*** PASSAGE TO READ ***

[patch 8/8] PCI Error Recovery: PPC64 core recovery routines

Tue Aug 30 02:09:15 EST 2005

On Mon, Aug 29, 2005 at 04:40:20PM +1000, Paul Mackerras was heard to remark:
> Linas Vepstas writes:
> 
> > Actually, no.  There are three issues:
> > 1) hotplug routines are called from within kernel. GregKH has stated on
> >    multiple occasions that doing this is wrong/bad/evil. This includes
> >    calling hot-unplug.
> > 
> > 2) As a result, the code to call hot-unplug is a bit messy. In
> >    particular, there's a bit of hoop-jumping when hotplug is built as
> >    as a module (and said hoops were wrecked recently when I moved the
> >    code around, out of the rpaphp directory).
> 
> One way to clean this up would be to make rpaphp the driver for the
> EADS bridges (from the pci code's point of view).  

I guess I don't understand what that means. Are you suggesting moving 
pSeries_pci.c into the rpaphp code directory?

> Then it would
> automatically get included in the error recovery process and could do
> whatever it should.

*** End of PASSAGE TO READ ***

EXERCISE: According to the message on PCI error recovery, out of which directory was the code recently moved?

*** EXERCISE DATA ***

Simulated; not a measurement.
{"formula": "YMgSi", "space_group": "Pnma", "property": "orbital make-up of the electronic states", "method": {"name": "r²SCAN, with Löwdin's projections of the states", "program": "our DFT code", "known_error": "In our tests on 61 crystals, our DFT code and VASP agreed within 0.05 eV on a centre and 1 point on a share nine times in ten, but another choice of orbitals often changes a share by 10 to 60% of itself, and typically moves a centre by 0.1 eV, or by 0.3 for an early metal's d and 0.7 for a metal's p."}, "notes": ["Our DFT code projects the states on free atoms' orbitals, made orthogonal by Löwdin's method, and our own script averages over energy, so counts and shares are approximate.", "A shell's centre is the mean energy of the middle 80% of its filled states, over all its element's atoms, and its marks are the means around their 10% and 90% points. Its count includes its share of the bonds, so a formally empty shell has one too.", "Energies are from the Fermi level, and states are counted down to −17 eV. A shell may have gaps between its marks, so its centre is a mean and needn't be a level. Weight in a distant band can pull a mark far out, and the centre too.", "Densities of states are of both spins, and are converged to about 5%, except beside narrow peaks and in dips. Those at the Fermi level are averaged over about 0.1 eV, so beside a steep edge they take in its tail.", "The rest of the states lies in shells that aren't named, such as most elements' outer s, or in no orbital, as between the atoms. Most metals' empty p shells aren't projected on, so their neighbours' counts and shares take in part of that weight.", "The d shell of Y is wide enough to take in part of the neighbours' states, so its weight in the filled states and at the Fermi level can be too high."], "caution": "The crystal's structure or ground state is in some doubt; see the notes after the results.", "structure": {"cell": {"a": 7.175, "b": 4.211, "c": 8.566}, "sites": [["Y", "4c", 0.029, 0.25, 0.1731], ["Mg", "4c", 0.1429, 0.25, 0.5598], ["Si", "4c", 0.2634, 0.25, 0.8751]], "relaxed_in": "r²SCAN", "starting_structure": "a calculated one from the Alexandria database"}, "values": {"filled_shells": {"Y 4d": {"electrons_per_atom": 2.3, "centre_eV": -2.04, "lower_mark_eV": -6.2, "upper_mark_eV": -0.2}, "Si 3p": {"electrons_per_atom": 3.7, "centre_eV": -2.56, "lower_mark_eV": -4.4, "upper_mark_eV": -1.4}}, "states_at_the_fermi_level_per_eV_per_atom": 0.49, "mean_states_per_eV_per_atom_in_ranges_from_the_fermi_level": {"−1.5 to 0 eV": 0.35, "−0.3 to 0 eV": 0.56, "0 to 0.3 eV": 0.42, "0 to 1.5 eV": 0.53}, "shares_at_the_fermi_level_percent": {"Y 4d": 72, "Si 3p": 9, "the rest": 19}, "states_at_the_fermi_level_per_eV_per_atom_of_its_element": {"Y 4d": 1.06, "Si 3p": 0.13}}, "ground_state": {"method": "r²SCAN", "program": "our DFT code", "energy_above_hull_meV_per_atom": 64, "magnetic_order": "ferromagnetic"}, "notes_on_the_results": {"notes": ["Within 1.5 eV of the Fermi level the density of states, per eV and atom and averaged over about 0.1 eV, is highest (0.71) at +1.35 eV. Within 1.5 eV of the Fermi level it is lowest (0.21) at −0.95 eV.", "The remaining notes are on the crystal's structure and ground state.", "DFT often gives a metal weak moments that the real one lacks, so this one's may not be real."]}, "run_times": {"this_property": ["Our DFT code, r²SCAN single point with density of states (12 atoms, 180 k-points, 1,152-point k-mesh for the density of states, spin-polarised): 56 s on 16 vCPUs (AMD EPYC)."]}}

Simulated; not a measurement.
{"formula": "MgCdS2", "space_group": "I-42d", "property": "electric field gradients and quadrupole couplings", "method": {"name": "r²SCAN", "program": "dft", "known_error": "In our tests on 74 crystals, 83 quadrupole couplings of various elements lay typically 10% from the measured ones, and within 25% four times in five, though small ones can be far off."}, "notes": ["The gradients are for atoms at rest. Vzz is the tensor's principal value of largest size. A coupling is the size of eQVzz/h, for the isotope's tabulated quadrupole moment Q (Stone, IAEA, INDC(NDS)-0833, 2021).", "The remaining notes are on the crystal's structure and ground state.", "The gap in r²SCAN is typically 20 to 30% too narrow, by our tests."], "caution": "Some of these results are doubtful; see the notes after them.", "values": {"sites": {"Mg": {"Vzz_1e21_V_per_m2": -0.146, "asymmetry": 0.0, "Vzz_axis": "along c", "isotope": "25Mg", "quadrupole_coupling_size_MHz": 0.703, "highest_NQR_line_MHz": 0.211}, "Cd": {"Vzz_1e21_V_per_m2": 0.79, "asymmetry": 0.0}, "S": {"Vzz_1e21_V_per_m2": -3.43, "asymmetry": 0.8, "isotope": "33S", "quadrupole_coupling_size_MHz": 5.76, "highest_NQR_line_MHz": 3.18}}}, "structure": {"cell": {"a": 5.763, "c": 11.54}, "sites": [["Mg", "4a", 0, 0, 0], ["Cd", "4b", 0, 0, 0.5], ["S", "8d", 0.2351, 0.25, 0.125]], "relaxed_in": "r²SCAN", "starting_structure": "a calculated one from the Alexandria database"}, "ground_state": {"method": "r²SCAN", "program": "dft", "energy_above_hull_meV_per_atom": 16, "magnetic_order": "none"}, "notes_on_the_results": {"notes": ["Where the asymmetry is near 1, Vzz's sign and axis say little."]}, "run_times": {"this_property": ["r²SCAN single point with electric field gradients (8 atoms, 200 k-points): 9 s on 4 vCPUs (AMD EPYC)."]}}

*** End of EXERCISE DATA ***

ANSWER TO THIS TASK: It was moved out of the rpaphp directory.